By: Shriya Raja
Navy veteran Jim Carras is the volunteer partner for International Services North America within the American Red Cross headquarters. He generously shares his time and has grown through his local Red Cross chapter into his current role. He exemplifying the best qualities of the Red Cross as he carries the mission forward.
Carras served in the U.S. Navy for four years. It was a defining experience for him and helped shape him into who he is today.
“I pretty much grew up in the Navy,” he says. “I didn’t know much about life before I joined.”
Out of the many life-changing incidents that occurred during his time in the Navy, Carras recalled a particular event that took place while he was stationed at Port Lyautey, Morocco. An earthquake hit late at night near Agadir, Morocco, an hour flying south along the western coast from where he was.
Carras was one of the first Americans on scene to help all the civilians and their families cope with the devastation of the aftermath. The earthquake ultimately took the lives of some 12,000 to 15,000 people from the area.
“It changed my perception on humanitarian issues,” he says.

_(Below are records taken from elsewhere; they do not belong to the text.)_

Compound & Space group & Theory & Result & experiment \\
\hline
beta-hafnium nitride iodide & - & r²SCAN+D4 & calculated density 8.47 g/cm^3; E$_{hull}$ (compound itself excluded from the hull) 53 meV atom⁻¹ & - \\
calcium monosilicide & Pnma, no. 62 & r²SCAN & calculated density 2.39 g/cm^3; E$_{hull}$ (compound itself excluded from the hull) 10 meV atom⁻¹; atomization energy per atom 3.97 eV/atom; density of states at the Fermi energy 0.33 per eV per atom & CaSi (Cmcm): density 2.39 g/cm³ \\
ThCr2Si2-type LuIr2Si2 & I4/mmm & r²SCAN+rVV10 & calculated density 12.88 g/cm^3; E$_{hull}$ (compound itself excluded from the hull) -72 meV atom⁻¹; atomization energy per atom 7.00 eV/atom; density of states at the Fermi energy 0.33 per eV per atom & - \\
BaMgCu$_4$ & P6/mmm, no. 191 & PBE & calculated density 5.75 g/cm^3; E$_{hull}$ (compound itself excluded from the hull) 50 meV atom⁻¹; atomization energy per atom 2.97 eV/atom; density of states at the Fermi energy 0.46 per eV per atom & - \\
Ta$_6$AsSe & P2$_1$/m, no. 11 & r²SCAN & calculated density 14.17 g/cm^3; E$_{hull}$ (compound itself excluded from the hull) 63 meV atom⁻¹; atomization energy per atom 6.98 eV/atom; density of states at the Fermi energy 0.42 per eV per atom & - \\
ordered Ba$_{0.75}$Ca$_{0.25}$Tb$_2$PdO$_5$ & I4/m, no. 87 & r²SCAN & calculated density 8.25 g/cm^3 & - \\
LaPtSb & F$\bar{4}$3m, no. 216 & r²SCAN & calculated density 9.47 g/cm^3; E$_{hull}$ (compound itself excluded from the hull) 43 meV atom⁻¹; atomization energy per atom 5.35 eV/atom & - \\
PtAlSi & F$\bar{4}$3m, no. 216 & r²SCAN & calculated density 8.52 g/cm^3; E$_{hull}$ (compound itself excluded from the hull) -30 meV atom⁻¹; atomization energy per atom 5.44 eV/atom; density of states at the Fermi energy 0.30 per eV per atom & - \\
Ga2TeSe & R3m & rev-vdW-DF2 & calculated density 5.13 g/cm^3; E$_{hull}$ (compound itself excluded from the hull) 29 meV atom⁻¹ & - \\
CaGeCl$_4$ & C2, no. 5 & vdW-DF-cx & calculated density 2.58 g/cm^3; E$_{hull}$ (compound itself excluded from the hull) 17 meV atom⁻¹ & - \\
CaTe$_3$O$_8$ & C2/c, no. 15 & r²SCAN & calculated density 5.66 g/cm^3; E$_{hull}$ (compound itself excluded from the hull) -29 meV atom⁻¹; atomization energy per atom 4.17 eV/atom & density 5.699 g/cm³ (carlfriesite, calculated from cell, X-ray) \\
Hf$_2$CuCd & P4mm, no. 99 & r²SCAN & calculated density 11.67 g/cm^3; E$_{hull}$ (compound itself excluded from the hull) 21 meV atom⁻¹; atomization energy per atom 4.58 eV/atom; density of states at the Fermi energy 0.22 per eV per atom & - \\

Originally from Kansas City, Missouri, Carras moved for work after leaving the military. He started his career working at NASA for about seven years. During his time there, he learned about and contributed to the development of various new innovations and technologies, including the Saturn V Booster.
Soon after his experience at NASA, AT&T hired him to develop a new telephone system. Afterwards, he moved into manufacturing, which eventually led him to a career in business and consulting. He spent about four years working in this field before retiring.
After his retirement, Carras did not lose his passion for service and philanthropy. He joined the Red Cross because he has a “strong appreciation for the organization.” He started off in the disaster services branch of the Red Cross, but soon moved into the Humanitarian Law branch.
Until recently, Carras oversaw all activities under this branch including IHL and the Youth Action campaign. He says their main goal is to create awareness of International Humanitarian Law. When he first started working with the Red Cross, he only put in a couple of hours per day, but that quickly turned into a full-time job, working about six hours a day.
The work isn’t always easy. Carras says that stress can play a factor in his work. “Well, there’s a little bit of all of that,” he says, but he believes the key to relieving stress and anxiety is organization. “If you let things get out of control, then all of a sudden, you have a lot of headaches all the time.”
Through Red Cross, Jim Carras continues to grow his passion for humanitarianism and strives for success. In many ways, Carras’ service and commitment to duty help define what it means to be a part of the Red Cross.